Let $R$ be a ring not necessarily with unity with an idempotent element $e\neq 0, 1$ induces the (two-sided) Peirce decomposition $R = eRe ⊕ eR(1 − e) ⊕ (1− e)Re ⊕ (1 − e)R(1 − e)$. Here $eRe$ = $\{{ere | r ∈ R\}}$, $eR(1 − e)$, $(1 − e)Re$ and $(1 − e)R(1 − e)$ are abelian subgroups of $R$, where the abbreviated notation $eR(1 − e)$ stands formally for the set $\{{e(r − re) = er − ere | r ∈ R\}}$; and similarly, $(1 − e)Re$ = $\{{re − ere | r ∈ R\}}$, $(1 − e)R(1 − e)$ = $\{{r − er − re + ere | r ∈ R\}}$.

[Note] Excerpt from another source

Simulation summary

Calculations on tetragonal molybdenum digermanide with AM05 yield a DOS near E_F (about ±0.4 eV) of 0.274 states/eV per atom. With GFN1-xTB (tight binding), we obtain for a neutral vacancy on the carbon sublattice (V_C) (site 4 of 4) in GeSi9C4 in #8 (42-atom host supercell) a DOS near E_F (about ±0.4 eV) of 0.180 states/eV per atom. Calculations on WC-type molybdenum mononitride with DFT-PBEsol yield a DOS near E_F (about ±0.4 eV) of 0.541 states/eV per atom. Calculations on molybdenum in #229 with DFT-PBEsol yield a DOS near E_F (about ±0.4 eV) of 0.660 states/eV per atom.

we call this idempotent element $e_1$=$e$ and formally set $e_2$ = $1−e$. Then for $R_{ij}$ = $e_iRe_j$ (i, j = 1, 2) we may write $R$ in its Peirce decomposition $R = R_{11} ⊕ R_{12} ⊕ R_{21} ⊕ R_{22}$. However all these abelian subgroups are also subring but not ideal (proof is easy).
In case of prime ring$R$ , the set $ I = R_{12}R_{21} + R_{12} + R_{21} + R_{21}R_{12} $ is an ideal of the ring $R$.
I want to know the following things,
How we define the $ R_{12}R_{21}$ and $ R_{21}R_{12} $ ? As I found $R_{12}$ and $R_{21}$ are not ideals of the ring R.
How the set $I$ is an ideal in ring R ?
Why do you want to multiply two subsets of a ring? This is not usually done. But anyhow, defining it to be $e_2Re_1Re_2$ makes it an ideal in $R_{22}$, so that seems like a reasonable thing to use.
It's straightforward to verify that when you write $$ I=\begin{bmatrix}eR(1-e)Re & eR(1-e)\\(1-e)Re& (1-e)ReR(1-e) \end{bmatrix} $$
and
$$ R=\begin{bmatrix}eRe & eR(1-e)\\(1-e)Re& (1-e)R(1-e) \end{bmatrix} $$
that $I$ is left and right $R$ absorbing, and also an abelian group (that is the ring structure which is isomorphic to that of $R$.)